Reflections from Rabbi Laura Janner-Klausner on Yom HaShoah, the Jewish Holocaust Memorial Day.
On my desk in my office there is a small bag which contains a rock – an orange piece of brick which comes from the Great Synagogue of Plungyan. This piece of brick is from the synagogue from my great grandparent’s home in Lithuania that was occupied by the Germans on June 25th, 1941. The Jews of thisshtetl were rounded up and locked in the Great Synagogue. For a period of two weeks they were not given anything to eat or drink. Those who died were not taken out of the synagogue. The doors and windows remained shut. If people tried to escape, they were shot.
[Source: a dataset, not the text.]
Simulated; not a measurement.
{"material": "amorphous Sc₀.₇Al₀.₃O₁.₅ on Si", "family": "amorphous insulators on silicon, germanium and other cubic channels", "design": {"channel": "Si", "host": "Sc", "guest": "Al", "share": 0.3, "nitrogen": 0}, "what": "one periodic stack of amorphous Sc₀.₇Al₀.₃O₁.₅ and Si(001), with two interfaces", "formula": "Al15Sc35O91Si88", "method": "A stack is periodic, with two abrupt interfaces on Si(001), and has no native oxide, interlayer, hydrogen or fixed charge. The insulator has just enough extra anions to take the electrons of the faces' cut bonds. The insulator was melted and quenched between the faces by the learned potential PET-MAD, with every mass set to 25 u, under restraints that keep the channel whole, its back bonds free of anions, the anions apart and the film unpolarised. Then r²SCAN relaxed it for up to about eight steps at one k-point, with the channel's inner planes held, and lined up the two sides by the potentials at their atoms. The insulator's edges are medians over 6 cells of the glass alone, which PET-MAD quenched and r²SCAN relaxed. They are from PBE0 with 1/ε∞ of exact exchange, in one snapshot of PET-MAD's zero-point and 300 K vibrations. The channel's edges are HSE06's at r²SCAN's lattice, with the valence edge raised as spin–orbit coupling raises r²SCAN's. The code is our DFT code, but for the channel's lattice and spin–orbit shift and the glass's ε∞, which are VASP's.", "check_against_measurements": {"summary": "This method failed its check, against internal photoemission from one group on 12 channels and photoemission from seven groups on silicon. Between channels, a change in the insulator's conduction edge over the channel's valence edge was 0.68 eV off (root mean square), where 0.5 was allowed and predicting no change gives 0.70. A change of insulator was 0.69 eV off for electrons, against 0.64, and 0.87 for holes, against 0.92. Without silica, both were about twice as far off as predicting no change. Against internal photoemission, the conduction edges of insulators other than silica lay 0.5 eV too low on silicon, on average, and 0.5 eV too high on germanium. Barriers for holes were 0.7 eV too high on average, and Al₂O₃'s and HfO₂'s on silicon 0.9 to 2.3 eV too high. Nine of the alloy channels weren't compared, SiGe among them. The channel's gap, which the barrier for electrons subtracts, is unchecked, as are the density, the permittivity and the bonds.", "properties": {}}, "caveats": ["The potential feels no long-range field, and it sets where the ions near the interface end up, and so the interface's dipole. Melting eight pairs again in r²SCAN moved their mean barriers by up to 0.7 eV, and the standard errors leave that out.", "A stack has a gap if r²SCAN gives it over 0.3 eV at its one k-point. The others are averaged in, and the mean is unsound if they are the majority.", "By our own rule, a cell is partly crystallised if its cations' strongest Bragg peak is over half a perfect crystal's. Glassy ones have 0.15 to 0.4 of it, and some lie between.", "The hybrid's gaps of these glasses can miss those of real films by about 2 eV either way. Silica's is 9.9 eV against a measured 8.9 (Afanas'ev and Stesmans, 2000)."], "against_photoemission": "This very pair wasn't compared. In the check's Sc₂O₃ on Si, the insulator's conduction edge over the channel's valence edge is 0.33 eV below one group's measured value, and the barrier for holes is 0.51 eV above what follows from that group's gap of the insulator. This design may miss by another amount.", "this_stack": {"electron_barrier_ev": 1.916, "hole_barrier_ev": 3.264, "r2scan_gap_at_one_k_point_ev": 1.299}, "mean_of_all_stacks": {"electron_barrier_ev": 1.591, "hole_barrier_ev": 3.589, "percent_with_a_gap": 90.0}, "partly_crystallised": false, "strongest_bragg_peak_of_the_cations": 0.231, "mean_atom_of_the_channel_faces": {"bonds_to_insulator_anions": 2.0, "bonds_to_insulator_cations": 0.062, "bonds_along_the_face": 0.0, "share_with_under_four_bonds": 0.0}, "largest_force_left_ev_angstrom": 0.09, "quench_ps": 14.1, "structure_from_learned_potential": {"lattice_angstrom": [[10.88, 0.0, 0.0], [0.0, 10.88, 0.0], [0.0, 0.0, 31.114]], "sites_fractional": [["Si", 0.971, 0.976, 0.4386], ["Si", 0.2646, 0.2612, 0.4387], ["Si", 0.9827, 0.4795, 0.438], ["Si", 0.2787, 0.7749, 0.439], ["Si", 0.4962, 0.9743, 0.4346], ["Si", 0.7673, 0.2728, 0.4386], ["Si", 0.4747, 0.4825, 0.4417], ["Si", 0.7618, 0.768, 0.4338], ["Si", 0.1244, 0.3708, 0.3946], ["Si", 0.3784, 0.1215, 0.3958], ["Si", 0.1251, 0.8754, 0.3967], ["Si", 0.3737, 0.624, 0.3956], ["Si", 0.6224, 0.3799, 0.3966], ["Si", 0.8703, 0.1242, 0.3954], ["Si", 0.6275, 0.8721, 0.3882], ["Si", 0.8782, 0.6248, 0.3943], ["Si", 0.999, 0.2468, 0.3507], ["Si", 0.2487, 0.0014, 0.3513], ["Si", 0.0037, 0.7497, 0.3508], ["Si", 0.2476, 0.5, 0.3509], ["Si", 0.5012, 0.2499, 0.3515], ["Si", 0.7502, 0.0035, 0.3485], ["Si", 0.498, 0.7442, 0.3491], ["Si", 0.7488, 0.5017, 0.3509], ["Si", 0.125, 0.125, 0.306], ["Si", 0.375, 0.375, 0.306], ["Si", 0.125, 0.625, 0.306], ["Si", 0.375, 0.875, 0.306], ["Si", 0.625, 0.125, 0.306], ["Si", 0.875, 0.375, 0.306], ["Si", 0.625, 0.625, 0.306], ["Si", 0.875, 0.875, 0.306], ["Si", 0.0, 0.0, 0.2623], ["Si", 0.25, 0.25, 0.2623], ["Si", 0.0, 0.5, 0.2623], ["Si", 0.25, 0.75, 0.2623], ["Si", 0.5, 0.0, 0.2623], ["Si", 0.75, 0.25, 0.2623], ["Si", 0.5, 0.5, 0.2623], ["Si", 0.75, 0.75, 0.2623], ["Si", 0.125, 0.375, 0.2185], ["Si", 0.375, 0.125, 0.2185], ["Si", 0.125, 0.875, 0.2185], ["Si", 0.375, 0.625, 0.2185], ["Si", 0.625, 0.375, 0.2185], ["Si", 0.875, 0.125, 0.2185], ["Si", 0.625, 0.875, 0.2185], ["Si", 0.875, 0.625, 0.2185], ["Si", 0.0, 0.25, 0.1748], ["Si", 0.25, 0.0, 0.1748], ["Si", 0.0, 0.75, 0.1748], ["Si", 0.25, 0.5, 0.1748], ["Si", 0.5, 0.25, 0.1748], ["Si", 0.75, 0.0, 0.1748], ["Si", 0.5, 0.75, 0.1748], ["Si", 0.75, 0.5, 0.1748], ["Si", 0.125, 0.125, 0.1311], ["Si", 0.375, 0.375, 0.1311], ["Si", 0.125, 0.625, 0.1311], ["Si", 0.375, 0.875, 0.1311], ["Si", 0.625, 0.125, 0.1311], ["Si", 0.875, 0.375, 0.1311], ["Si", 0.625, 0.625, 0.1311], ["Si", 0.875, 0.875, 0.1311], ["Si", 0.003, 0.0006, 0.0852], ["Si", 0.2531, 0.2457, 0.086], ["Si", 0.9998, 0.5016, 0.0871], ["Si", 0.254, 0.7483, 0.0882], ["Si", 0.5013, 0.9973, 0.0881], ["Si", 0.7513, 0.2497, 0.084], ["Si", 0.5071, 0.493, 0.0853], ["Si", 0.7544, 0.7463, 0.0862], ["Si", 0.1262, 0.3745, 0.0445], ["Si", 0.3799, 0.1176, 0.042], ["Si", 0.1355, 0.8743, 0.0432], ["Si", 0.3834, 0.6254, 0.045], ["Si", 0.6244, 0.3701, 0.0355], ["Si", 0.884, 0.1271, 0.0392], ["Si", 0.632, 0.8771, 0.0448], ["Si", 0.8775, 0.6234, 0.0398], ["Si", 0.9913, 0.2772, 0.9955], ["Si", 0.2818, 0.9701, 0.997], ["Si", 0.0282, 0.7362, 0.0001], ["Si", 0.2411, 0.515, 0.0043], ["Si", 0.5176, 0.2097, 0.9929], ["Si", 0.7377, 0.0146, 0.999], ["Si", 0.4945, 0.7655, 0.0019], ["Si", 0.7755, 0.479, 0.9928], ["O", 0.2412, 0.9969, 0.8628], ["Al", 0.1143, 0.5612, 0.6517], ["O", 0.5345, 0.4777, 0.7386], ["Sc", 0.867, 0.3905, 0.5269], ["O", 0.2303, 0.75, 0.5691], ["O", 0.7551, 0.803, 0.5513], ["Al", 0.5222, 0.3612, 0.7783], ["Sc", 0.6143, 0.9028, 0.5784], ["O", 0.8113, 0.068, 0.7366], ["O", 0.7348, 0.5366, 0.9472], ["O", 0.8738, 0.2553, 0.7876], ["O", 0.2709, 0.6005, 0.65], ["O", 0.672, 0.9653, 0.6378], ["O", 0.4981, 0.5203, 0.4914], ["O", 0.485, 0.9575, 0.8904], ["O", 0.0977, 0.5172, 0.8948], ["Sc", 0.3696, 0.3546, 0.523], ["O", 0.266, 0.4286, 0.7305], ["Al", 0.7253, 0.7424, 0.7666], ["Sc", 0.4905, 0.0545, 0.6604], ["O", 0.9907, 0.7446, 0.5479], ["Al", 0.4938, 0.8024, 0.709], ["Sc", 0.1196, 0.5935, 0.5359], ["O", 0.5834, 0.0182, 0.4732], ["Sc", 0.5161, 0.6415, 0.8027], ["O", 0.8685, 0.7997, 0.7521], ["O", 0.7264, 0.7904, 0.8834], ["O", 0.8818, 0.3756, 0.9833], ["O", 0.2785, 0.2195, 0.5749], ["O", 0.556,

The courtyard outside of the synagogue was enclosed by a fence. A hole was dug and the siddurim (prayer books) and sifrei Torah (Torah scrolls) were thrown in it and then set on fire. A well known photographer of Plungyan, named Berkowitz, was forced to stir the embers with a stick to make the fire burn quicker.
On 15th of July 1941, the Jews were driven out of the synagogue and taken to mass graves and shot, one group after the other. More than 2,200 Jews of Plungyan were murdered by the Nazis.
The synagogue was partly destroyed by the Germans and the remains were demolished by Soviet authorities between 1955 and 1957.
The tiny Jewish Museum in Plungyan now sells fragments of bricks from the destroyed synagogue.
My grandfather came to Britain aged three – had his parents not left Lithuania and Plungyan, they would have been in that synagogue.
As I look at the small orange piece of brick, I count my blessings and ache.
Zichronam livracha – may God bless the memory of those who were murdered.